Our paper also provides a gentle tutorial to Fisher information and its approximations using Hessians in deep neural networks and focuses on how to compute various information-theoretic quantities using it. We also show how similarity matrices fit into this. Similarity matrices are often used by recent methods such as SIMILAR, PRISM above, for example.

This paper is the first (theoretical) part of a hopefully two-part work: in a follow-up project, we will look at empirical validation and answering some research questions which we pose throughout the paper.

Outline. We first explain what active learning and active sampling are about. Then, we introduce a unified notation for Fisher information, which we think is quite nice and hopefully useful, before looking at approximations for common information quantities and how they relate to existing recent and literature.

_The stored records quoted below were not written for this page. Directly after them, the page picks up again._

Calculations on the aluminum chromium sulfide Al3CrS6 in R3 (T = 600 K) with r²SCAN yield a lattice thermal conductivity (a) of 3.9 W/(m K), a lattice thermal conductivity (b) of 3.9 W/(m K) and a lattice thermal conductivity (c) of 2.7 W/(m K).
Calculations on the barium silver sulfide Ba3Ag2S4 in C2/m with r2SCAN+rVV10 yield a formation energy of -1.7 eV per atom.
With r²SCAN, we obtain for LiMgPO4 in Pnma (at 300 K) a lattice thermal conductivity (a) of 4.3 W/(m K), a lattice thermal conductivity (b) of 6.3 W/(m K) and a lattice thermal conductivity (c) of 5.7 W/(m K). In the lab, it shows a thermal conductivity of 7.1 W/(m K) (ceramic, tape sintered at 950 C) and a thermal conductivity of 7.1 W/(m K) (ceramic, sintered at 950 °C).
With HSE, we obtain for Fe4O3F5 in Cmcm an electronic permittivity of 4.20, a refractive index of 2.05, a birefringence of 0.513, a reflectance below the gap of 0.118 and an electronic polarisability of 16.6 Å³ per formula unit.
Calculations on zinc selenite in Pnma with r²SCAN yield a rms displacement at 298 K (O, a) of 0.091 Å, a rms displacement at 298 K (O, b) of 0.086 Å and a rms displacement at 298 K (O, c) of 0.086 Å.
With r²SCAN, we obtain for the aluminum vanadium molybdenum oxide AlVMoO7 in Pnma (T = 600 K) a frequency below which heat is carried in 100 nm grains (50%) of 96 cm-1 and a frequency below which heat is carried in 100 nm grains (90%) of 618 cm-1.
Calculations on Cd5OS4 in I-4m2 with r²SCAN yield an energy above hull of 48 meV/atom, a cohesive energy of 2.85 eV/atom and a density of 5.07 g/cm³.
With r2SCAN+U, we obtain for the iron palladium fluoride FePd2F8 in C2/m (remark: has imaginary modes) a most imaginary phonon frequency of -165 cm-1.
Calculations on BaGe7P12 in R-3 (T = 600 K) with r²SCAN yield a lattice thermal conductivity of 1.8 W/(m K), an isotopically pure lattice thermal conductivity of 1.8 W/(m K), a lattice thermal conductivity in 100 nm grains of 1.4 W/(m K), a lattice thermal diffusivity of 1.0 mm²/s, an isochoric heat capacity of 1.83 MJ/(m³ K) and a heat capacity weighted anharmonic linewidth percent of frequency of 2.3.
Calculations on magnesium gallium sulfide in I-4 with r²SCAN yield a strongest Raman line of 213 cm-1, a strongest Raman line percent of area of 59, a strongest Raman line efficiency of 780 ×10⁻⁹ per cm per sr, a total Raman efficiency of 1300 ×10⁻⁹ per cm per sr and a mean electronic permittivity of 4.83.
Calculations on BaB2Se4 in Cc with r2SCAN+rVV10 and r2SCAN yield an elastic constant (C46) of -3.4 GPa.
Calculations on spinel Cr2ZnSe4 (T = 300 K) with r²SCAN yield a lattice thermal conductivity of 13 W/(m K), an isotopically pure lattice thermal conductivity of 13 W/(m K), a lattice thermal conductivity in 100 nm grains of 5.7 W/(m K), a lattice thermal diffusivity of 6.9 mm²/s, an isochoric heat capacity of 1.85 MJ/(m³ K) and a heat capacity weighted anharmonic linewidth percent of frequency of 0.68. In experiments on it, the thermal conductivity is 3.1 W/(m K) (spinel, polycrystal, 298 K, hot-pressed, over 90% dense, comparison method).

Data Subset Selection: Active Learning and Active Sampling

Active learning and active sampling (under the umbrella of data subset selection) are very important topics in deep learning because they promise to do more with less: active learning reduces the amount of labeled data that we need to annotate by focusing on annotating the most “informative” samples; and active sampling reduces the amount of data we need to train by sub-selecting from within labeled samples. Thus, active learning is done without knowing the labels, while active sampling has access to the labels. The two terms are often aptly referred to as data subset selection.

Over the years, many papers have been published on this, also in deep learning and Bayesian deep learning. Obviously, this is not a new problem, and we can trace the origins of determining the most informative samples back to Lindley (1956) in Bayesian-optimal experimental design and more recently, MacKay (1992).

Our work explicitly connects “non-Bayesian” methods to these original Bayesian works and, we hope, shows that some intuitions and fuzzy definitions of “informativeness” are approximations of the same quantities.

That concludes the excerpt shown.